Highlights in Jubilee Arts – Dance, Leaps, Playback, More…

“There is no greater agony than bearing an untold story inside you.” ~ Maya Angelou

A lot has been happening in the last past months in the liberating arts, so i’m putting together some highlights, both across North America and in my little corner of it…

Conscious Dancer Magazine is a fabulous online and print resource for all kinds of consciousness-raising forms of interactive movement, which is an exploding area of creativity in the past ten years: Contact Improv, Contemplative Dance/Authentic Movement, Biodanza, 5Rhythms and more.  Their all-new Gift Visions Giving Guide was just released too.  Check them out on the web: http://www.consciousdancer.com/ or Twitter/Facebook.
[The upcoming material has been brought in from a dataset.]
Values estimated by a neural network for possibly hypothetical materials (not simulated directly):

When the (010) surface plane of La2Y2GaTe2Se [P2/m] is calculated with ML-r2SCAN+rVV10, the electron work function is 3.14 eV. When the (111) surface plane of BaPt(AsO4)2 [C2/m] (from the bulk band edges) is calculated with ML-HSE06, the ionisation energy is 7.89 eV. We ran ML-r2SCAN+rVV10 on monolayer WSSe (Se side down) on Os(10-10) and found that its unrelaxed work of adhesion is 1.35 J/m2. We ran ML-RPBE on the (10-1) surface plane of La2Sm2Ni6Ge2PdRh [C2/m] and found that its sulfur adsorption energy calculated with the RPBE functional is -2.51 eV.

Leaps and Bounds is making the rounds, a one-woman narrated dance performance conceived and embodied by Tevyn East.  I haven’t seen it yet, but multiple folks have shared their excitement for this event that “explores the intersection of faith, ecology and the global economy” using storytelling, song, poetry, prayer, movement, and music.  From the website, “this work of theater sheds light on the driving factors of our ecological crisis while awakening the imagination to a new way of living with and relating to Earth.”  It’ll be in DC on Saturday and Baltimore on Sunday.  Wish i could be too!  http://bit.ly/dXRGCL

A grand North American Playback Theatre Conference is now planned for June 16-19, 2011 at Lesley University in Cambridge, MA (somebody’s fair city).  This is the first event of its scale in the last decade, sure to encourage and inspire those who attend – whether experienced Playbackers or newcomers.  Save the date and check out the site: http://bit.ly/aShL2N You can also join the incipient Playback North America network as an individual and receive a discount to the Boston event in addition to getting network support benefits: http://bit.ly/eeqflY

I was inspired by a gathering of Playback Theatre leaders in October organized by Arts Rising under the auspices of Christopher and Anne Ellinger and their team from True Story Theatre in Boston.  More than forty of us came out from across the East Coast (and well inland) to play, vision and talk about our common hope for this embodying and healing art form.  Out of that that gathering came momentum for the upcoming conference planned for Boston as well as my own conviction that i would take a break from expanding my own Playback Theatre work.  Well, so much for that idea…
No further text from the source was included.